The "tdelete-duplicates" uses a hash-table to store already seen elements: if 
the element is in the hash table, just filter it out.  If it is not, we do: 
(hash-set! already-seen element #t). That should be constant timeish. This 
means that you cannot (and should not) use the same reducing function as 
returned by ((tdelete-duplicates) rcons) for reducing different collections 
(unless you want to delete the duplicates in the first collection in the second 
collection as well). the transducer->reducer process is o(n), and the amount of 
transducers composed is usually small, so there is no need to re-use a reducer 
function unless you actually want to.

I would love some help into making it a racket pkg if you have the time. I have 
absolutely zero experience. I can probbly port the test suite myself, but I 
have quite a lot of similar work to do (srfi-document->texinfo for guile), so 
that will be quite some time in the future.
-- 
  Linus Björnstam

On Tue, 10 Dec 2019, at 12:02, Jack Firth wrote:
> This is great! Thank you for your work on this srfi. Transducers are 
> relatively new to Racket's ecosystem and I'm happy to see more of the 
> design space being explored.
> 
> > The documentation in the SRFI document still holds with some small caveats: 
> > bytevector-u8-reduce/transduce is now bytes-transduce/reduce and 
> > tdelete-duplicates now takes three symbols 'eq?, 'eqv? or 'equal? instead 
> > of arbitrary equality predicates.
> 
> I have a question about that. While implementing the deduplicating 
> <https://docs.racket-lang.org/rebellion/Transducers.html#%28def._%28%28lib._rebellion%2Fstreaming%2Ftransducer..rkt%29._deduplicating%29%29>
>  transducer, I tried to figure out a way to make it support arbitrary 
> equality relations. But as far as I could tell 
> <https://github.com/jackfirth/rebellion/issues/310#issuecomment-546567800>, 
> it's impossible to do that in less than quadratic time because there's no way 
> to check whether something is a duplicate without comparing it to every 
> unique element seen so far. Is there an implementation of this SRFI that 
> figured out an efficient way to do this in the general case?
> 
> > I have really no idea how to package things for racket, nor do I have much 
> > interest in doing so. I have played with it a bit, it seems to work. There 
> > is a small test-suite still written in guile scheme, which should be 
> > trivial to port. If someone wants to package this as a proper racket 
> > package, I would be happy to accept pull requests or even transfer the 
> > repository to someone else. The license used is sub-licenseable, so feel 
> > free. If I find the repo to my liking I will deprecate my port and link to 
> > you.
> > 
> > Ideas for changes I would have done if I was using racket more than I 
> actually do: a (transduce ...)-form that uses rackets sequence 
> interface. Package it so It could be installed using raco. Port the 
> test-suite. Another part is figuring out what to call the library. 

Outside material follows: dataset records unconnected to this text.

O -3.51 -5.018 3.424
O -3.482 -10.608 3.454
O -1.118 -12.089 4.18
O -5.827 -9.268 4.208
O -1.166 -9.203 4.219
O 3.435 -9.225 4.153
O -1.107 -6.428 4.206
O 3.507 -6.372 4.183
O -5.735 -6.324 4.25
O -1.198 -3.56 4.229
Ta -4.615 -10.642 5.031
Rh -0.023 -10.618 5.069
Ta 4.58 -10.631 5.102
Rh -6.897 -7.74 5.07
Rh -2.347 -7.738 5.076
Rh 2.331 -7.733 5.054
Rh 6.851 -7.736 5.059
Rh -0.004 -4.942 5.073
O 1.072 -12.084 5.947
O -3.513 -12.022 5.898
O -8.007 -9.262 5.912
O 5.785 -9.262 5.932
O 1.162 -9.224 5.904
O 1.089 -6.431 5.943
O -3.495 -6.334 5.878
O -3.452 -9.238 5.961
O -5.714 -10.698 6.721
O 3.457 -10.668 6.727
O -1.264 -13.484 6.778
O -1.13 -10.655 6.761
O -5.798 -7.884 6.808
O 3.4 -7.9 6.792
O -1.099 -4.96 6.788
O -1.314 -7.788 6.853
Ta -6.938 -9.32 7.457
Ta 2.198 -9.277 7.479
Rh -4.619 -12.193 7.588
Ta 0.015 -12.2 7.592
Rh 4.583 -12.148 7.558
Ta -2.28 -9.363 7.558
Ta 6.895 -9.277 7.638
Ta 0.011 -6.433 7.564
O 1.12 -13.581 8.289
O -3.432 -13.579 8.43
O -8.088 -10.657 8.421
O 1.072 -10.662 8.397
O 1.148 -7.839 8.39
O 5.646 -10.653 8.475
O -3.541 -10.641 8.482
O -3.5 -7.885 8.558
O -1.205 -14.942 9.222
O -1.09 -12.084 9.216
O -1.211 -9.254 9.2
O 3.323 -9.204 9.247
O -1.051 -6.379 9.229
O -5.816 -12.095 9.288
O -5.813 -9.216 9.332
O 3.523 -12.022 9.354
Rh -2.254 -13.438 10.11
Ta -4.624 -10.913 10.102
Ta 4.577 -10.309 10.111
Rh -2.128 -7.748 10.108

Ta in place of one O atom (O63Rh16Ta17, charge +6, atomic moments summing to 0.9 μB), loosely relaxed in r2SCAN:
96
Lattice="-9.1996 -5.6837 0.0038 9.1996 -5.6837 -0.0038 -0.0218 -5.6837 10.116" pbc="T T T"
Rh -0.017 -4.955 -0.001
Ta -4.634 -4.94 0.002
Ta 4.608 -4.961 0.051
O 1.127 -9.206 0.8
O -3.512 -6.333 0.811
O 5.734 -6.343 0.789
O 1.157 -3.545 0.82
O -3.407 -9.263 0.86
O -8.11 -6.431 0.852
O 1.094 -6.41 0.886
O -3.446 -3.544 0.861
O -1.1 -10.651 1.712
O -5.808 -7.883 1.707
O 3.397 -7.878 1.741
O -1.247 -7.795 1.722
O -5.712 -4.973 1.697
O -1.13 -4.99 1.691
O 3.467 -4.973 1.661
O -1.305 -2.112 1.784
Ta 2.183 -9.299 2.305
Ta -2.28 -3.689 2.447
Ta 2.199 -3.575 2.389
Ta 0.018 -12.125 2.463
Rh -4.618 -6.498 2.515
Ta 0.016 -6.489 2.52
Rh 4.588 -6.451 2.47
Ta -2.297 -9.274 2.561
O 1.137 -10.641 3.334
O 1.152 -7.885 3.287
O -8.042 -7.811 3.318
O 1.06 -4.958 3.323
O -3.551 -10.653 3.419
O -3.43 -7.898 3.356
O 5.67 -7.925 3.444
O -3.577 -4.925 3.422
O -1.159 -9.263 4.126
O -1.083 -6.389 4.141
O -1.227 -3.55 4.109
O -1.036 -12.028 4.164
O -5.888 -9.149 4.17
O -5.775 -6.338 4.235
O 3.53 -6.3 4.242
Ta -4.635 -10.242 5.019
Rh -2.202 -7.789 5.019
Rh 2.144 -7.818 5
Rh 7.113 -7.738 5.016
Rh -0.055 -4.878 5.04
Ta 4.717 -10.991 5.122
Rh 0.023 -10.592 5.057
Rh -6.994 -7.708 5.08
Ta 4.598 -7.72 5.158
O 5.735 -9.234 5.831
O -3.514 -11.952 5.858
O 1.273 -9.304 5.877
O -8.042 -9.224 5.947
O -3.339 -9.216 5.915
O 0.998 -6.295 5.926
O 1.037 -12.058 5.972
O -3.373 -6.485 5.959
O -5.671 -10.676 6.659
O 3.517 -10.666 6.68
O 3.412 -7.952 6.706
O -1.192 -13.595 6.786
O -1.084 -10.689 6.773
O -5.816 -7.923 6.756
O -1.161 -7.901 6.777
O -1.164 -4.98 6.759
Ta -6.939 -9.338 7.521
Ta -0.061 -12.253 7.602
Rh -4.619 -12.158 7.622
Rh 4.573 -12.234 7.613
Ta -0.013 -6.498 7.565
Ta 2.253 -9.463 7.657
Ta -2.248 -9.33 7.698
Ta 6.907 -9.379 7.751
O 1.262 -7.861 8.285
O -3.427 -13.582 8.365
O 1.215 -13.519 8.38
O -8.152 -10.676 8.392
O 1.061 -10.714 8.429
O 5.654 -10.706 8.448
O -3.421 -7.927 8.388
O -3.539 -10.688 8.46
O -1.13 -12.102 9.225
O -5.847 -9.272 9.241
O 3.405 -9.252 9.211
O -1.107 -6.431 9.211
O -1.225 -14.928 9.272
O -5.753 -12.019 9.277
O 3.466 -12.023 9.283
O -1.213 -9.256 9.267
Rh -0.046 -16.326 10.097
Rh -2.362 -13.417 10.115
Rh 2.296 -13.416 10.102
Rh -2.337 -7.738 10.103
Rh 2.298 -7.746 10.076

> I'd be happy to write an `info.rkt` that packages the code. For a 
> package name, I suggest `srfi-171`. Would you be interested in writing 
> Scribble documentation for the package?
> 
> > The rebellion transducers seem to be aimed at another use-case (streaming 
> > data, and parallelism) with other kind of guarrantees. It has a 
> > _significantly_ higher overhead. I tried the following in rebellion 
> > 
> > #lang racket 
> > (require rebellion/streaming/transducer) 

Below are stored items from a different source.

Relaxed structures: Cs2KCuF6

Biaxial strain was applied to Cs2KCuF6 in the (111) plane. Positive strain is tensile. The atoms and the rest of the lattice relaxed, so that the only stress is the imposed one.

Cs2KCuF6 (Fm-3m), spin-polarized, relaxed in HSE06 (our DFT code):
{"group": "Fm-3m", "cell": {"a": 9.026}, "sites": [["Cs", "8c", 0.25, 0.25, 0.25], ["Cu", "4b", 0, 0, 0.5], ["F", "24e", 0, 0, 0.2895], ["K", "4a", 0, 0, 0]]}

Cs2KCuF6 (Fm-3m), spin-polarized, relaxed in r2SCAN+rVV10 (our DFT code):
{"group": "Fm-3m", "cell": {"a": 8.873}, "sites": [["Cs", "8c", 0.25, 0.25, 0.25], ["Cu", "4b", 0, 0, 0.5], ["F", "24e", 0, 0, 0.2862], ["K", "4a", 0, 0, 0]]}

Cs2KCuF6 (Fm-3m), spin-polarized, relaxed in HSE12 (our DFT code):
{"group": "Fm-3m", "cell": {"a": 8.995}, "sites": [["Cs", "8c", 0.25, 0.25, 0.25], ["Cu", "4b", 0, 0, 0.5], ["F", "24e", 0, 0, 0.2899], ["K", "4a", 0, 0, 0]]}

Cs2KCuF6 (Fm-3m), spin-polarized, relaxed in WC (SIESTA):
{"group": "Fm-3m", "cell": {"a": 8.838}, "sites": [["Cs", "8c", 0.25, 0.25, 0.25], ["Cu", "4b", 0, 0, 0.5], ["F", "24e", 0, 0, 0.2827], ["K", "4a", 0, 0, 0]]}

Cs2KCuF6 (Fm-3m), -0.8% biaxial strain in the (111) plane, spin-polarized, relaxed in HSE06 (our DFT code):
{"group": "R-3m", "cell": {"a": 6.332, "c": 15.75}, "sites": [["Cs", "6c", 0, 0, 0.2499], ["Cu", "3b", 0, 0, 0.5], ["F", "18h", 0.051, 0.5255, 0.2364], ["K", "3a", 0, 0, 0]]}

Cs2KCuF6 (Fm-3m), -0.8% biaxial strain in the (111) plane, spin-polarized, relaxed in PBEsol (our DFT code):
{"group": "R-3m", "cell": {"a": 6.257, "c": 15.577}, "sites": [["Cs", "6c", 0, 0, 0.2498], ["Cu", "3b", 0, 0, 0.5], ["F", "18h", 0.0459, 0.523, 0.2376], ["K", "3a", 0, 0, 0]]}

Cs2KCuF6 (Fm-3m), -0.8% biaxial strain in the (111) plane, spin-polarized, relaxed in r2SCAN (our DFT code):
{"group": "R-3m", "cell": {"a": 6.276, "c": 15.618}, "sites": [["Cs", "6c", 0, 0, 0.2501], ["Cu", "3b", 0, 0, 0.5], ["F", "18h", 0.0481, 0.5241, 0.2371], ["K", "3a", 0, 0, 0]]}

Cs2KCuF6 (Fm-3m), -0.8% biaxial strain in the (111) plane, spin-polarized, relaxed in r2SCAN+rVV10 (our DFT code):
{"group": "R-3m", "cell": {"a": 6.224, "c": 15.489}, "sites": [["Cs", "6c", 0, 0, 0.2503], ["Cu", "3b", 0, 0, 0.5], ["F", "18h", 0.0467, 0.5233, 0.2375], ["K", "3a", 0, 0, 0]]}

Cs2KCuF6 (Fm-3m), -0.8% biaxial strain in the (111) plane, spin-polarized, relaxed in HSE12 (our DFT code):
{"group": "R-3m", "cell": {"a": 6.31, "c": 15.696}, "sites": [["Cs", "6c", 0, 0, 0.2499], ["Cu", "3b", 0, 0, 0.5], ["F", "18h", 0.0514, 0.5257, 0.2363], ["K", "3a", 0, 0, 0]]}

Cs2KCuF6 (Fm-3m), -0.8% biaxial strain in the (111) plane, spin-polarized, relaxed in WC (SIESTA):
{"group": "R-3m", "cell": {"a": 6.2, "c": 15.46}, "sites": [["Cs", "6c", 0, 0, 0.2498], ["Cu", "3b", 0, 0, 0.5], ["F", "18h", 0.0418, 0.5209, 0.2385], ["K", "3a", 0, 0, 0]]}

Cs2KCuF6 (Fm-3m), -1.6% biaxial strain in the (111) plane, spin-polarized, relaxed in HSE06 (our DFT code):
{"group": "R-3m", "cell": {"a": 6.281, "c": 15.873}, "sites": [["Cs", "6c", 0, 0, 0.2497], ["Cu", "3b", 0, 0, 0.5], ["F", "18h", 0.0492, 0.5246, 0.236], ["K", "3a", 0, 0, 0]]}

Cs2KCuF6 (Fm-3m), -1.6% biaxial strain in the (111) plane, spin-polarized, relaxed in PBEsol (our DFT code):
{"group": "R-3m", "cell": {"a": 6.207, "c": 15.71}, "sites": [["Cs", "6c", 0, 0, 0.2496], ["Cu", "3b", 0, 0, 0.5], ["F", "18h", 0.0442, 0.5221, 0.2371], ["K", "3a", 0, 0, 0]]}

Cs2KCuF6 (Fm-3m), -1.6% biaxial strain in the (111) plane, spin-polarized, relaxed in r2SCAN (our DFT code):
{"group": "R-3m", "cell": {"a": 6.226, "c": 15.745}, "sites": [["Cs", "6c", 0, 0, 0.2503], ["Cu", "3b", 0, 0, 0.5], ["F", "18h", 0.0464, 0.5232, 0.2366], ["K", "3a", 0, 0, 0]]}

Cs2KCuF6 (Fm-3m), -1.6% biaxial strain in the (111) plane, spin-polarized, relaxed in r2SCAN+rVV10 (our DFT code):
{"group": "R-3m", "cell": {"a": 6.174, "c": 15.618}, "sites": [["Cs", "6c", 0, 0, 0.2506], ["Cu", "3b", 0, 0, 0.5], ["F", "18h", 0.0449, 0.5225, 0.2369], ["K", "3a", 0, 0, 0]]}

Cs2KCuF6 (Fm-3m), -1.6% biaxial strain in the (111) plane, spin-polarized, relaxed in HSE12 (our DFT code):
{"group": "R-3m", "cell": {"a": 6.259, "c": 15.819}, "sites": [["Cs", "6c", 0, 0, 0.2498], ["Cu", "3b", 0, 0, 0.5], ["F", "18h", 0.0497, 0.5248, 0.2358], ["K", "3a", 0, 0, 0]]}

Cs2KCuF6 (Fm-3m), -1.6% biaxial strain in the (111) plane, spin-polarized, relaxed in WC (SIESTA):
{"group": "R-3m", "cell": {"a": 6.15, "c": 15.6}, "sites": [["Cs", "6c", 0, 0, 0.2496], ["Cu", "3b", 0, 0, 0.5], ["F", "18h", 0.0398, 0.5199, 0.2379], ["K", "3a", 0, 0, 0]]}

Cs2KCuF6 (Fm-3m), -2.4% biaxial strain in the (111) plane, spin-polarized, relaxed in HSE06 (our DFT code):
{"group": "R-3m", "cell": {"a": 6.23, "c": 16.006}, "sites": [["Cs", "6c", 0, 0, 0.2495], ["Cu", "3b", 0, 0, 0.5], ["F", "18h", 0.0474, 0.5237, 0.2355], ["K", "3a", 0, 0, 0]]}

Cs2KCuF6 (Fm-3m), -2.4% biaxial strain in the (111) plane, spin-polarized, relaxed in PBEsol (our DFT code):
{"group": "R-3m", "cell": {"a": 6.156, "c": 15.855}, "sites": [["Cs", "6c", 0, 0, 0.2494], ["Cu", "3b", 0, 0, 0.5], ["F", "18h", 0.0424, 0.5212, 0.2365], ["K", "3a", 0, 0, 0]]}

Cs2KCuF6 (Fm-3m), -2.4% biaxial strain in the (111) plane, spin-polarized, relaxed in r2SCAN (our DFT code):
{"group": "R-3m", "cell": {"a": 6.175, "c": 15.879}, "sites": [["Cs", "6c", 0, 0, 0.2504], ["Cu", "3b", 0, 0, 0.5], ["F", "18h", 0.0446, 0.5223, 0.2361], ["K", "3a", 0, 0, 0]]}

Cs2KCuF6 (Fm-3m), -2.4% biaxial strain in the (111) plane, spin-polarized, relaxed in r2SCAN+rVV10 (our DFT code):
{"group": "R-3m", "cell": {"a": 6.124, "c": 15.756}, "sites": [["Cs", "6c", 0, 0, 0.2508], ["Cu", "3b", 0, 0, 0.5], ["F", "18h", 0.0431, 0.5215, 0.2364], ["K", "3a", 0, 0, 0]]}

Cs2KCuF6 (Fm-3m), -2.4% biaxial strain in the (111) plane, spin-polarized, relaxed in HSE12 (our DFT code):
{"group": "R-3m", "cell": {"a": 6.208, "c": 15.951}, "sites": [["Cs", "6c", 0, 0, 0.2496], ["Cu", "3b", 0, 0, 0.5], ["F", "18h", 0.0479, 0.5239, 0.2353], ["K", "3a", 0, 0, 0]]}

Cs2KCuF6 (Fm-3m), -2.4% biaxial strain in the (111) plane, spin-polarized, relaxed in WC (SIESTA):
{"group": "R-3m", "cell": {"a": 6.1, "c": 15.767}, "sites": [["Cs", "6c", 0, 0, 0.249], ["Cu", "3b", 0, 0, 0.5], ["F", "18h", 0.0379, 0.5189, 0.2372], ["K", "3a", 0, 0, 0]]}

Cs2KCuF6 (Fm-3m), -2.4% biaxial strain in the (111) plane, other dimensions held, spin-polarized, relaxed in HSE06 (our DFT code):
{"group": "R-3m", "cell": {"a": 6.23, "c": 15.636}, "sites": [["Cs", "6c", 0, 0, 0.2501], ["Cu", "3b", 0, 0, 0.5], ["F", "18h", 0.0478, 0.5239, 0.2367], ["K", "3a", 0, 0, 0]]}

Cs2KCuF6 (Fm-3m), -2.4% biaxial strain in the (111) plane, other dimensions held, spin-polarized, relaxed in PBEsol (our DFT code):
{"group": "R-3m", "cell": {"a": 6.156, "c": 15.451}, "sites": [["Cs", "6c", 0, 0, 0.2501], ["Cu", "3b", 0, 0, 0.5], ["F", "18h", 0.043, 0.5215, 0.2379], ["K", "3a", 0, 0, 0]]}

Cs2KCuF6 (Fm-3m), -2.4% biaxial strain in the (111) plane, other dimensions held, spin-polarized, relaxed in r2SCAN (our DFT code):
{"group": "R-3m", "cell": {"a": 6.175, "c": 15.498}, "sites": [["Cs", "6c", 0, 0, 0.2505], ["Cu", "3b", 0, 0, 0.5], ["F", "18h", 0.0451, 0.5226, 0.2373], ["K", "3a", 0, 0, 0]]}

Cs2KCuF6 (Fm-3m), -2.4% biaxial strain in the (111) plane, other dimensions held, spin-polarized, relaxed in r2SCAN+rVV10 (our DFT code):
{"group": "R-3m", "cell": {"a": 6.124, "c": 15.369}, "sites": [["Cs", "6c", 0, 0, 0.2507], ["Cu", "3b", 0, 0, 0.5], ["F", "18h", 0.0436, 0.5218, 0.2377], ["K", "3a", 0, 0, 0]]}

Cs2KCuF6 (Fm-3m), -2.4% biaxial strain in the (111) plane, other dimensions held, spin-polarized, relaxed in HSE12 (our DFT code):
{"group": "R-3m", "cell": {"a": 6.208, "c": 15.58}, "sites": [["Cs", "6c", 0, 0, 0.2502], ["Cu", "3b", 0, 0, 0.5], ["F", "18h", 0.0483, 0.5241, 0.2366], ["K", "3a", 0, 0, 0]]}

Cs2KCuF6 (Fm-3m), -2.4% biaxial strain in the (111) plane, other dimensions held, spin-polarized, relaxed in WC (SIESTA):
{"group": "R-3m", "cell": {"a": 6.1, "c": 15.308}, "sites": [["Cs", "6c", 0, 0, 0.2503], ["Cu", "3b", 0, 0, 0.5], ["F", "18h", 0.0388, 0.5194, 0.2388], ["K", "3a", 0, 0, 0]]}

> > (require rebellion/collection/list) 
> > 
> > (define lst (build-list 100000 values)) 
> > 
> > (time (length (transduce (in-list lst) 
> >  (filtering odd?) 
> >  (mapping (lambda (x) (* x x))) 
> >  #:into into-list))) 
> > 
> > and it takes about 5 seconds. The same thing using srfi-171 styled 
> > transducers takes about 3ms (if my head is with me this morning, that is 
> > about 1650x). I suspect I might be doing something wrong, or that there 
> > might be some quadratic behaviour somewhere.
> 
> You're not doing anything wrong. Rebellion's transducers have awful 
> constant (but not quadratic) factors and make lots of unnecessary 
> allocations. There's no fundamental reason for this; the protocol can 
> support efficient zero-allocation transducer implementations perfectly 
> fine. I just haven't put work into that yet. See this issue 
> <https://github.com/jackfirth/rebellion/issues/351> for a summary of 
> the problem and some possible ways to improve performance. For anyone 
> reading this who's interested in benchmarking and optimizing tight 
> loops, I'd love to hear your input.